> [TASK PROMPT]
Using the text on quasi-oppositional points and grey wolves, answer these:
1. What is the size of the matrix for the penetration with n number of DG units?
2. Which names are given to the second and third best solutions?
3. From what value to what value does vector a decrease linearly over the course of iterations?

--- TEXT Enclosed Below ---

Here, subscripts DG1, DG2, …, DGn indicate the DG numbers. So, SDGn,NP and LDGn,NP indicate the size and location of nth DG unit, respectively, in NPth population. For the penetration with n number of DG units, the size of this matrix will be (2n × NP).

Now, the generated random estimated points (Pi,j) are converted to its corresponding opposite estimated points (OPi,j) which are defined as the components of Pi,j. It can be represented as (Tizhoosh 2005):

$$ {\text{OP}}_{i,j} = P_{\min ,i} + P_{\max ,i} - P_{i,j} $$
(14)

This QO scheme was first proposed by Rahnamayan, Tizhoosh, and Salama (2007), and in that work they proved that quasi-oppositional points (QOPi,j) are more likely to be closer to the solution than its corresponding opposite estimated points. With the help of Pi,j and OPi,j, QOPi,j can be generated as (Rahnamayan, Tizhoosh & Salama 2007; Roy & Sarkar 2014):

$$ \begin{gathered} {\text{QOP}}_{i,j} = {\text{rand}}(c_{i} ,{\text{OP}}_{i,j} ) \hfill \\ {\text{Where}}, \, c_{i} = \frac{{P_{\min ,i} + P_{\max ,i} }}{2} \hfill \\ \end{gathered} $$
(15)

For the selection of best estimated populations among Pi,j and QOPi,j, the fitness values for both the points are calculated and then consider the best among two points as the position vector of the corresponding grey wolf (Xj) as follows:

$$ X_{j} = \left\{ {\begin{array}{ll} QOP_{j} &\quad if \, f\left( {{\text{QOP}}_{j} } \right) \le f\left( {P_{j} } \right) \\ P_{j} &\quad {\text{ else}}, \\ \end{array} } \right. $$
(16)

The position vector of grey wolves (\(\vec{X}\)) is formed in such a way that \(\vec{X} = \{ X_{1} ,X_{2} ,...,X_{j} \}\).

4.2 Social hierarchy

The fittest solution is assumed as α solution, and its position vector is assumed as Xα. Consequently, the second and third best solutions are named as β and δ solutions and their respective position vectors are assumed as Xβ and Xδ, respectively. The rest solutions are assumed as ω solutions. The ω solutions follow α, β and δ solutions.

4.3 Encircling prey

The grey wolves encircle prey before hunting, and it can be mathematically modeled as:

$$ \vec{D} = \left| {\vec{C}.\vec{X}_{p} (k) - \vec{X}(k)} \right| $$
(17)
$$ \vec{X}(k + 1) = \vec{X}_{p} (k) - \vec{A}.\vec{D} $$
(18)

where \(\vec{X}_{p} (k)\) and \(\vec{X}(k)\) indicate the position vector of the prey and the grey wolf, respectively, in the kth iteration. Here, ‘k’ varies from 1 to maximum allowed number of iteration, i.e., ITmax. Vectors A and C are the coefficient vectors and calculated as follows:

$$ \vec{A} = 2\vec{a}.\vec{r}_{1} - \vec{a} $$
(19)
$$ \vec{C} = 2\vec{r}_{2} $$
(20)

where r1 and r2 are the random vectors in [0,1] and vector a decreases linearly from 2 to 0 over the course of iterations.

--- End of Enclosed TEXT ---
--- THE DATA Enclosed Below ---

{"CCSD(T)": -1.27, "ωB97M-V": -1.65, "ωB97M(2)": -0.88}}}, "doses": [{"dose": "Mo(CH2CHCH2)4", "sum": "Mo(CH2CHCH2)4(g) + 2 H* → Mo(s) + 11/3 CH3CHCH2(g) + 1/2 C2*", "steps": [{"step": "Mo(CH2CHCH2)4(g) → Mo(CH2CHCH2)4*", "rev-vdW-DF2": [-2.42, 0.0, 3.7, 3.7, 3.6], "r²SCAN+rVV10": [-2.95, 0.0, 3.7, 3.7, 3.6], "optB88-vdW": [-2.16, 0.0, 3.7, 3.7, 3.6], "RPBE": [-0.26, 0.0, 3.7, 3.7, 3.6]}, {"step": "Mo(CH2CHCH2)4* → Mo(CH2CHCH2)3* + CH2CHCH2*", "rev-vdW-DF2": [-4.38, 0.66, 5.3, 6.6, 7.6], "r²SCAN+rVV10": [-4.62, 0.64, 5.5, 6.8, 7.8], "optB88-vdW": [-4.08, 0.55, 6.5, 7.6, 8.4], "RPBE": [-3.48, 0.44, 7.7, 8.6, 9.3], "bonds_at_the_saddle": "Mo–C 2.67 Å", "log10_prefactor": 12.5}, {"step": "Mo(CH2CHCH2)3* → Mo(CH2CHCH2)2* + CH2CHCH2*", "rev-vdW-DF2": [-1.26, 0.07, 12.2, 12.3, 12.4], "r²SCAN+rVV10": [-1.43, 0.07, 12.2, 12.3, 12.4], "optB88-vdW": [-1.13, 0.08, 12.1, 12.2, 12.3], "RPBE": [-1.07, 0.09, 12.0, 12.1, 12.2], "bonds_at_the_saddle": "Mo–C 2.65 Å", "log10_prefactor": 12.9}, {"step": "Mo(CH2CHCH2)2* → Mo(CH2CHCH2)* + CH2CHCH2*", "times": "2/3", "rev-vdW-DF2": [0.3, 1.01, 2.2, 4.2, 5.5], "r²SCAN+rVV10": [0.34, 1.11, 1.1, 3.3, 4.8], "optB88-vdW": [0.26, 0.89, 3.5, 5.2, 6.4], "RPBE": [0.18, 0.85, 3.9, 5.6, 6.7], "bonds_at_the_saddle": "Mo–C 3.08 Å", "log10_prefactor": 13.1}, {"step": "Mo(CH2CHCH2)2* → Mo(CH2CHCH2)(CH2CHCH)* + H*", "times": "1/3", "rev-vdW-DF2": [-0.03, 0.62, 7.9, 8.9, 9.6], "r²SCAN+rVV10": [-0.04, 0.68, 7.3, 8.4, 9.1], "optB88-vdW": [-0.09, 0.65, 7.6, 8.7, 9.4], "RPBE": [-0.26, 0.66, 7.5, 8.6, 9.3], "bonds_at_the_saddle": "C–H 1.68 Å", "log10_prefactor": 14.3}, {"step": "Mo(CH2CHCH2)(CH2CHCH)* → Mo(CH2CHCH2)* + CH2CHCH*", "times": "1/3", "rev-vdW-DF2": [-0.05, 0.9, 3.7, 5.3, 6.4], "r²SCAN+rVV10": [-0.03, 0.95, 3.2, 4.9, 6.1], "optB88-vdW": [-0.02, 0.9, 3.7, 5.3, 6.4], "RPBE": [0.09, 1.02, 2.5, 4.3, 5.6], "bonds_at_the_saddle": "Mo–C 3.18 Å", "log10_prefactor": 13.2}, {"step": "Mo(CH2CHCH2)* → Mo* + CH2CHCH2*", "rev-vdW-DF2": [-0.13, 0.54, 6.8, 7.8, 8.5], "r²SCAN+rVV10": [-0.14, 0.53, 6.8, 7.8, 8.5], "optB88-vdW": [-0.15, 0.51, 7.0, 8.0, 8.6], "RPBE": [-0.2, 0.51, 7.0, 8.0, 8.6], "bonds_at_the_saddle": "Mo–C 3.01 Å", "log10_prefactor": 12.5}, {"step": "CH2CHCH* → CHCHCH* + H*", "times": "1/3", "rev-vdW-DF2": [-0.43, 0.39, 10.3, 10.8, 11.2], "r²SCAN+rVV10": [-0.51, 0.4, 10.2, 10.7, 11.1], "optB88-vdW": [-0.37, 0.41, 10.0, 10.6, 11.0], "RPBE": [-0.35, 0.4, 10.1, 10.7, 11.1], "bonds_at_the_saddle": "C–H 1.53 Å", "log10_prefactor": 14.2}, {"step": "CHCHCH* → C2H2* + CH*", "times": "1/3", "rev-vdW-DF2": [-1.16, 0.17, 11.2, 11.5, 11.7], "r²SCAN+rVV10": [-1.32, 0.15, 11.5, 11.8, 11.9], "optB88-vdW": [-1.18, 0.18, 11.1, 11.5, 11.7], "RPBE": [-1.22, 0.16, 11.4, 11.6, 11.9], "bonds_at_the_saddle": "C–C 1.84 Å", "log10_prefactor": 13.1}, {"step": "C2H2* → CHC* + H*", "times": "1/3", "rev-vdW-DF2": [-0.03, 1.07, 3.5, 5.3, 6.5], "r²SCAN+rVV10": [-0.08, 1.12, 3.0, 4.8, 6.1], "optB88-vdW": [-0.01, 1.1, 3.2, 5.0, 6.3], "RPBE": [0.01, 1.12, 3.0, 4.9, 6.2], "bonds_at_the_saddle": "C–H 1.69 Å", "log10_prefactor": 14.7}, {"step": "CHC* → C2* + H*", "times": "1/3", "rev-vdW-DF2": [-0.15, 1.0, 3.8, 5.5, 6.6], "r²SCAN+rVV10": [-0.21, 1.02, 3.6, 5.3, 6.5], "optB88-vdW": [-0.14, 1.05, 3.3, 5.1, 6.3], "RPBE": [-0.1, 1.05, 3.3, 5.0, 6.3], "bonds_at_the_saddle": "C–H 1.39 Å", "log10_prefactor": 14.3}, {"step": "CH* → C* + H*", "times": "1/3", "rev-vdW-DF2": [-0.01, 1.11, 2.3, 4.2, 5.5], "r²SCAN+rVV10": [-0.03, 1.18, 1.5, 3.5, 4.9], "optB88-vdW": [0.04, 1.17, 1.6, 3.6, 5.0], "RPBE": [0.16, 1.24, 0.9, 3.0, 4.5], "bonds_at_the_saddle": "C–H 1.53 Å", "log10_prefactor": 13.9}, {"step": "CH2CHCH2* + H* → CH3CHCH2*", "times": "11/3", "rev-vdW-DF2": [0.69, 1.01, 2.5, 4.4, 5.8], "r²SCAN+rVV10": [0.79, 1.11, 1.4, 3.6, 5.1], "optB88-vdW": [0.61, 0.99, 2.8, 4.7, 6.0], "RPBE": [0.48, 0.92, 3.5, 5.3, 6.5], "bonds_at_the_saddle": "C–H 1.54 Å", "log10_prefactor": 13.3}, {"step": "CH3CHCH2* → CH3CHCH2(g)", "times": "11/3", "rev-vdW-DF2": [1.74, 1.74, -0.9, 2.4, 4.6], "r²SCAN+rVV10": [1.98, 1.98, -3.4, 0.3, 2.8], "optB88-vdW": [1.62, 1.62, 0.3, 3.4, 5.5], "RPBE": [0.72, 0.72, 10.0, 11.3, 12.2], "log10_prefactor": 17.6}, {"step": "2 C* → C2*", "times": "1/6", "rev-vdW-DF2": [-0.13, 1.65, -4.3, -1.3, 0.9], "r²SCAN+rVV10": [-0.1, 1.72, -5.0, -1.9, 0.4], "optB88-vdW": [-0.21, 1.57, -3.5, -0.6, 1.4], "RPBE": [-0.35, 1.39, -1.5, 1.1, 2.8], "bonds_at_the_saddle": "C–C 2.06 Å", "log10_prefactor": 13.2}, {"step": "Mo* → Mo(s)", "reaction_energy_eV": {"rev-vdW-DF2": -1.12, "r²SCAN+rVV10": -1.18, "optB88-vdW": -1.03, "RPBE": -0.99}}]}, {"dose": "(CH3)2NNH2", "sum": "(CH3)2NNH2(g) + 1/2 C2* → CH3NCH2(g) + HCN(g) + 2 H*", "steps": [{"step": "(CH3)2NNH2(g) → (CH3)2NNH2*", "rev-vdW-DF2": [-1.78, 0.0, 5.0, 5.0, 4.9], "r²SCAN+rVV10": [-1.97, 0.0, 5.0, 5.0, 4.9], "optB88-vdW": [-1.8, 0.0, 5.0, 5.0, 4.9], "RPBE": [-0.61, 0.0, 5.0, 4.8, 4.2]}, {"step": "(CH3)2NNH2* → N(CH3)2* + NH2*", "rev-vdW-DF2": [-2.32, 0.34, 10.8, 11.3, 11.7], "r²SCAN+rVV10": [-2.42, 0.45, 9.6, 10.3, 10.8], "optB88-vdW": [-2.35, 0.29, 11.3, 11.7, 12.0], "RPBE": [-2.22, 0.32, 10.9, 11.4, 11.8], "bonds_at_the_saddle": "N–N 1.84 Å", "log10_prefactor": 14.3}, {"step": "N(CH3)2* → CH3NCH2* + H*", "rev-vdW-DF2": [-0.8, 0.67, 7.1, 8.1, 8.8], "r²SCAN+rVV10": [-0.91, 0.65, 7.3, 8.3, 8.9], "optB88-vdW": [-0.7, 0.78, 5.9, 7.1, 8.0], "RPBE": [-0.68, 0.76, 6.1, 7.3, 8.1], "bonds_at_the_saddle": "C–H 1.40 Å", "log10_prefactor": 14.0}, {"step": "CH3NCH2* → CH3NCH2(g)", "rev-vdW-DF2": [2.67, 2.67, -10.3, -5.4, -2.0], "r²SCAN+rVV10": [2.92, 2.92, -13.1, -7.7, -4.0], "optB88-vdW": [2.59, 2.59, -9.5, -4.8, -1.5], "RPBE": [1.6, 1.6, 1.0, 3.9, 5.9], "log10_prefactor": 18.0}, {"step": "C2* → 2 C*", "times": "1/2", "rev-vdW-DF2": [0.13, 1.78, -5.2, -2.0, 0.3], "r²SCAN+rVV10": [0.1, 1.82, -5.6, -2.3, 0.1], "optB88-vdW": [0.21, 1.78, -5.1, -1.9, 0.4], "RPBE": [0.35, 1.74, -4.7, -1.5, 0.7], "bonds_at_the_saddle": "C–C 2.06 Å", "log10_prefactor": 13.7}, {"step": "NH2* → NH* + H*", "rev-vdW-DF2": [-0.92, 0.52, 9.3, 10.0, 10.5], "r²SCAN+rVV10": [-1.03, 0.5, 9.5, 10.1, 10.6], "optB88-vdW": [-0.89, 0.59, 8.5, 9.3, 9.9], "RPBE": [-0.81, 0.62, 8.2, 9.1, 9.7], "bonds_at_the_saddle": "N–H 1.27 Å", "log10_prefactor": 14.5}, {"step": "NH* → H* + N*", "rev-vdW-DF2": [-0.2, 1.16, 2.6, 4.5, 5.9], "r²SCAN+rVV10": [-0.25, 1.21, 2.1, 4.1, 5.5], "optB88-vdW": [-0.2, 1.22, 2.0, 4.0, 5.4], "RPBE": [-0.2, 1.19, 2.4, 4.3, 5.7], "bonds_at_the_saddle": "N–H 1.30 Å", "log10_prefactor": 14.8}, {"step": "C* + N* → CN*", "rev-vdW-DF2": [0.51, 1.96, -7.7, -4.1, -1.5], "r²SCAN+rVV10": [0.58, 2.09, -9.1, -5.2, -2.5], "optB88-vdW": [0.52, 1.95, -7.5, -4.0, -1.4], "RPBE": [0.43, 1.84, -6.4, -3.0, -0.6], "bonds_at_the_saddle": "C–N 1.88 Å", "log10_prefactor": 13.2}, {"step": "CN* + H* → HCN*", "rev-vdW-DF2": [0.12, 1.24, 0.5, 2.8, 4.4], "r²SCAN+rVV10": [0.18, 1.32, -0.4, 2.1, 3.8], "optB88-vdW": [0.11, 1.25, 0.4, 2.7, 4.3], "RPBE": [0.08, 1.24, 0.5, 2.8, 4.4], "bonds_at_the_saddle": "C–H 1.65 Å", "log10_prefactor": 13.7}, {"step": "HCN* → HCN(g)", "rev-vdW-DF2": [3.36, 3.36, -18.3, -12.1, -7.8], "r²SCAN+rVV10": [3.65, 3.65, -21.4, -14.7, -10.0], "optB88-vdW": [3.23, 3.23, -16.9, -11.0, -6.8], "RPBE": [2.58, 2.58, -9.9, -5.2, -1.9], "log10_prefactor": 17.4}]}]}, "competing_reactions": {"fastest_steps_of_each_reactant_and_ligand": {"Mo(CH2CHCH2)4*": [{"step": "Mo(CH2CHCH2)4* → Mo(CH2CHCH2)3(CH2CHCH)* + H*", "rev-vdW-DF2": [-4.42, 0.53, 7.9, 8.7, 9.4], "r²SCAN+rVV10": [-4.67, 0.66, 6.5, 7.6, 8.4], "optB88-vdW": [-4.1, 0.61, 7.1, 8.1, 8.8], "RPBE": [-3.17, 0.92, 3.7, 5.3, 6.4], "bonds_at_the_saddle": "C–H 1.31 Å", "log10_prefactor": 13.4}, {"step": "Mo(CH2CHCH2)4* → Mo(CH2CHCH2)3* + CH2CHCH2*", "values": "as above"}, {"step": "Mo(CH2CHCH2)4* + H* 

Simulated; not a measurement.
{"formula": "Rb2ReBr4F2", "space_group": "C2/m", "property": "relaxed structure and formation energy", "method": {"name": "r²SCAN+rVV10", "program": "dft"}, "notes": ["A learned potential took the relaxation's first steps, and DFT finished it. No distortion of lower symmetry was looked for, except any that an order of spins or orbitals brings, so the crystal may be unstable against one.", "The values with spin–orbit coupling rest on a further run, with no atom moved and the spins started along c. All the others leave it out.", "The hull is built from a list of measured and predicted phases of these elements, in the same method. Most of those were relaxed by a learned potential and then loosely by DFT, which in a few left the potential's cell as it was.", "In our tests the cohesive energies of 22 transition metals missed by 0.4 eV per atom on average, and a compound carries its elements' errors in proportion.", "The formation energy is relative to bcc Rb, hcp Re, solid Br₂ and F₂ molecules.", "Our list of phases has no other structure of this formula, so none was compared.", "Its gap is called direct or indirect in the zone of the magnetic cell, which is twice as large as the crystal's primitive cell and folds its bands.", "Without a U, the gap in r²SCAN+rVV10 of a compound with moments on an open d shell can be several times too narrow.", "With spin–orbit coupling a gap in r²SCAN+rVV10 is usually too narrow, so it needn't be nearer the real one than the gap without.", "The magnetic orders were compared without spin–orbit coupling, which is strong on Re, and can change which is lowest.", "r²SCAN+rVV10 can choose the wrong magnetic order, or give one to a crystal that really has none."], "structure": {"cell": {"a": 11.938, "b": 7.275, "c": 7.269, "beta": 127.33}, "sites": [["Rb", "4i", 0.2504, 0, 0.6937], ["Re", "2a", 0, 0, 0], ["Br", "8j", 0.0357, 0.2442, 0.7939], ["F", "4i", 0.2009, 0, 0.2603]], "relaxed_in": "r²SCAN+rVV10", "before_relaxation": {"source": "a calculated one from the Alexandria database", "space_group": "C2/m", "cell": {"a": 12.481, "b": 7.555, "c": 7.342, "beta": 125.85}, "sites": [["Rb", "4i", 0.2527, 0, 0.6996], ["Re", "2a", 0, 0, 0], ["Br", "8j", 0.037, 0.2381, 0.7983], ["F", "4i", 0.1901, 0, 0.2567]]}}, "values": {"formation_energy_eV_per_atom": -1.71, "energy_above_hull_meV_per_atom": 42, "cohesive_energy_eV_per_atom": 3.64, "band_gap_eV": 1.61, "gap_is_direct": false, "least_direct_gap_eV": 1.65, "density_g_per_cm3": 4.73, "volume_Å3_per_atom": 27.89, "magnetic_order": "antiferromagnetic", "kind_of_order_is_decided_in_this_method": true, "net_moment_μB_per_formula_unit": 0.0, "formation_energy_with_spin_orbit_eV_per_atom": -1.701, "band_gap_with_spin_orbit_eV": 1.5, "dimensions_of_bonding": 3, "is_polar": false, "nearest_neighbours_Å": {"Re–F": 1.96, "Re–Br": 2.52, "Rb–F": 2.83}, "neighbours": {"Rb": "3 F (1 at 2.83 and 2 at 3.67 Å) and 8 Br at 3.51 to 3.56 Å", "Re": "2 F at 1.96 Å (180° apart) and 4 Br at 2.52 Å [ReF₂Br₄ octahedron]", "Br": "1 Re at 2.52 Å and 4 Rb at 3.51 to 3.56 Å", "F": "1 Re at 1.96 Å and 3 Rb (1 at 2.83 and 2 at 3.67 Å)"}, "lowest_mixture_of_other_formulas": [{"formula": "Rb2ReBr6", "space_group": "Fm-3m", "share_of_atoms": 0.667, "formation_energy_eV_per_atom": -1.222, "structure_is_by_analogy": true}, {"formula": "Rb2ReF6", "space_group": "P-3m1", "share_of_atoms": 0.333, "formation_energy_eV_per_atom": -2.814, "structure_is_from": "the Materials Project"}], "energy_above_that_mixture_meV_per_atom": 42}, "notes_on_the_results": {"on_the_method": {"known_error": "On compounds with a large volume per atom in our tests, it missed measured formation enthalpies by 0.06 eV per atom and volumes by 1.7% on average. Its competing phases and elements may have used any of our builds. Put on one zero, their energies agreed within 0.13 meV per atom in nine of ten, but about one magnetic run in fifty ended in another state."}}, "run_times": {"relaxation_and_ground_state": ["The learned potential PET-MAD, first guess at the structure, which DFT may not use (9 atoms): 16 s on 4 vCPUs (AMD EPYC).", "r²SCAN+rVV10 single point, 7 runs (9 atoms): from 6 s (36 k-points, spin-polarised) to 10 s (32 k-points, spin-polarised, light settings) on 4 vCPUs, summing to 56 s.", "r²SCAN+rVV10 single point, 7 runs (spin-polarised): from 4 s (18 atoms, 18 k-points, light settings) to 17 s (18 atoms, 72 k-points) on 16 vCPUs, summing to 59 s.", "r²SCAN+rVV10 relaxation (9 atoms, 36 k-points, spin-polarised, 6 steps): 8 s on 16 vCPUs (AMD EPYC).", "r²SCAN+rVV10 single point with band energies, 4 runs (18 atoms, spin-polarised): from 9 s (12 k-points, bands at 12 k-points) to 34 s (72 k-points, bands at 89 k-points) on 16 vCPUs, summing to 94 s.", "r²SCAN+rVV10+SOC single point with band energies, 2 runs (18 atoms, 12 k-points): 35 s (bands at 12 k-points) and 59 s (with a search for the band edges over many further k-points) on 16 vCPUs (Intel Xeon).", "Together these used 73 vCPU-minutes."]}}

--- End of Enclosed THE DATA ---

> [RESPONSE FOR THIS EXERCISE]
1. (2n × NP)
2. β and δ solutions
3. From 2 to 0